Should all airlines do that?

Oh, thank for the clarification.

I am male. I’ve always been thin, and no doubt look fairly slight (though tall) from behind. For many years I had long hair, which eventually reached waist length.

I had my arse grabbed several times by creepy guys who, when I turned round and they realised that I’m a guy, apologised profusely, invariably saying “I thought you were girl!” - as if, had I been female, it would have been perfectly acceptable behaviour.

So, yeah, I can assure any doubting guys that it happens, and it no doubt happens even more often to actual women than it does to skinny long-haired guys.

I don’t know. There’s such a low probability of anything happening to anyone on a plane that it certainly seems like a crazy policy. But in my memory bank is two incidents of a male seat “neighbor” exposing his penis. The penis never made contact with me. I was more grossed out than tramautized. And I just got up and left. I have never given either of these episodes much thought until this thread. But I have to admit, DSeid, that they would register in my mind if I ever had to send an unaccompanied minor on public transportation. Perhaps not an airplane. But on a Greyhound bus or Amtrak, yes.

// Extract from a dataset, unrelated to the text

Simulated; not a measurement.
{"formula": "Cs2LiNd(BO3)2", "space_group": "Pbcm", "property": "electronic permittivity and Born charges", "method": {"name": "HSE06 perturbation theory, with the ions held, on the structure from r²SCAN", "program": "our DFT code", "known_error": "In our tests of HSE06 on 19 crystals without moments, the electronic permittivity was typically 2% from the measured one, and at worst 35% too low, but no tested crystal had 4f in the core."}, "notes": ["The indices and the reflectance, at normal incidence, hold well below the gap and above the vibrations, and the polarisability is by Clausius and Mossotti's relation. A single permittivity is a mean over directions, and the single index and the reflectance follow from the mean electronic permittivity. The principal indices are listed lowest first, and the birefringence is their spread.", "Tensors have x along a and y in the plane of a and b, and a Born tensor is that of the atom at its site's listed position, with a row for each direction of the field. An element's sites are numbered in the structure's order.", "The structure's stability wasn't tested in HSE06.", "The remaining notes are on the crystal's structure and ground state.", "Nd is calculated as trivalent, with its 4f electrons held in the core, so their moment and levels are left out. Its PAW file is pslibrary's, regenerated with an added f projector that was set by agreement with VASP.", "The gap in r²SCAN is usually too narrow, but the 4f levels that are left out, above all Pr's and Tb's, can really lie inside a wide gap, and make the real one narrower still."], "values": {"electronic_permittivity": 2.88, "refractive_index": 1.7, "principal_refractive_indices": [1.694, 1.695, 1.702], "birefringence": 0.008, "reflectance_below_the_gap": 0.067, "electronic_polarisability_Å3_per_formula_unit": 17.1, "electronic_permittivity_tensor": [[2.87, 0, 0], [0, 2.9, 0], [0, 0, 2.87]], "born_charges_e": [{"site": "Cs", "mean": 1.39, "tensor": [[1.39, -0.09, 0.14], [-0.06, 1.43, 0.01], [0.13, -0.01, 1.36]]}, {"site": "Li", "mean": 1.11, "tensor": [[1.32, 0.21, 0], [0.19, 0.91, 0], [0, 0, 1.09]]}, {"site": "Nd", "mean": 3.65, "tensor": [[3.46, 0.14, 0], [0.31, 3.63, 0], [0, 0, 3.87]]}, {"site": "B1", "mean": 1.73, "tensor": [[2.07, 0, 0], [0, 0.69, 0.64], [0, 0.69, 2.44]]}, {"site": "B2", "mean": 1.79, "tensor": [[2.21, -0.14, 0], [-0.09, 2.72, 0], [0, 0, 0.43]]}, {"site": "O1", "mean": -1.83, "tensor": [[-2.05, 0, 0], [0, -1.14, 0.03], [0, 0.1, -2.31]]}, {"site": "O2", "mean": -1.82, "tensor": [[-1.96, 0.2, 0], [0.18, -2.26, 0], [0, 0, -1.25]]}, {"site": "O3", "mean": -1.88, "tensor": [[-1.84, 0.09, 0], [0.12, -2.6, 0], [0, 0, -1.21]]}, {"site": "O4", "mean": -1.86, "tensor": [[-2.2, 0.05, 0], [0.12, -2.21, 0], [0, 0, -1.19]]}, {"site": "O5", "mean": -1.83, "tensor": [[-1.89, -0.27, 0.09], [-0.24, -1.3, 0.15], [0.09, 0.19, -2.3]]}]}, "structure": {"cell": {"a": 7.223, "b": 9.976, "c": 10.338}, "sites": [["Cs", "8e", 0.2243, 0.0771, 0.0531], ["Li", "4d", 0.0519, 0.3381, 0.25], ["Nd", "4d", 0.3585, 0.7254, 0.25], ["B", "4c", 0.8084, 0.25, 0], ["B", "4d", 0.343, 0.4316, 0.25], ["O", "4c", 0.6158, 0.25, 0], ["O", "4d", 0.1892, 0.5134, 0.25], ["O", "4d", 0.3201, 0.294, 0.25], ["O", "4d", 0.4834, 0.9883, 0.25], ["O", "8e", 0.1018, 0.7118, 0.6112]], "relaxed_in": "r²SCAN", "starting_structure": "a measured one from the Crystallography Open Database"}, "ground_state": {"method": "r²SCAN", "program": "our DFT code", "energy_above_hull_meV_per_atom": 0, "magnetic_order_without_4f_moments": "none"}, "run_times": {"this_property": ["Our DFT code, HSE06 single point (48 atoms, 4 k-points): 2.2 min on 16 vCPUs (Intel Xeon).", "Our DFT code, HSE06 DFPT permittivity and Born charges with their ground state (48 atoms, 4 k-points): 9.0 min on 32 vCPUs (Intel Xeon).", "Together these used 5.4 vCPU-hours."]}}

A couple of summers my mother shipped my twin and me up to Chicago by Greyhound (from Atlanta). This was in the 80s, before CNN made us afraid of our shadows. I don’t remember my mother’s instructions to us with regards to safety. But if I had been her, I would have told us to not sit in the back of the bus and that if we needed assistance, contact the bus operator. And if he/she isn’t available (or was too busy driving), seek out help from a matronly-looking woman. Which really isn’t that far-removed from the airline seating policy.

I will confess: If a little kid was riding a bus unaccompanied and there were plenty of seats available, but a guy decided to sit next to the kid, especially a female kid, I’d be concerned. And I’d be more concerned than I would be if a woman, especially a “motherly” looking woman, did the same thing. And I will also confess to not feeling guilty or ashamed about this feeling. I wouldn’t immediately call the police based on this reaction. But it would stick in my mind enough for me to call the police if it came out that something bad happened to the kid.

Since this is on the forth page, and the OP has long vanished, it’s probably not relevant any longer, but the girl described in OP did not shun him simply because he was a guy. Based on a couple of decades of riding public transportation in Tokyo, he was “snubbed” because he was aware of her and she was aware of him being aware of her. As he wrote, the school girl spent 10 seconds trying to decide where to sit. He was watching her (“She caught my attention but I tried to act normally as she was deciding.”) and when people are aware of you looking at them, they go somewhere else.
In Tokyo, looking that long at a person is not cool, and I would suspect that’s going to be the same in any large city. As a foreigner, lots of people want to practice their English on me, and I’d do exactly the same thing to anyone watching me.

In Japan, when people to stare, it tends to the men or boys much more then women or girls.

Thank you for saying this. I’ve been trying to make basically this same point since the first page, when I noted that the other young girl who inspired this thread actually told the OP why she didn’t want to sit next to him: she wanted to go sit with her friend. In neither of the two incidents he characterized as a young woman refusing to sit with a man was there any evidence that his gender was the issue.

While I can easily believe that the OP really has observed that young women are less likely to sit beside men than women, he seems to have allowed this observation to become a stereotype that he applies to all young women on the bus regardless of their actual behavior. And then he complains about how these women are judging him.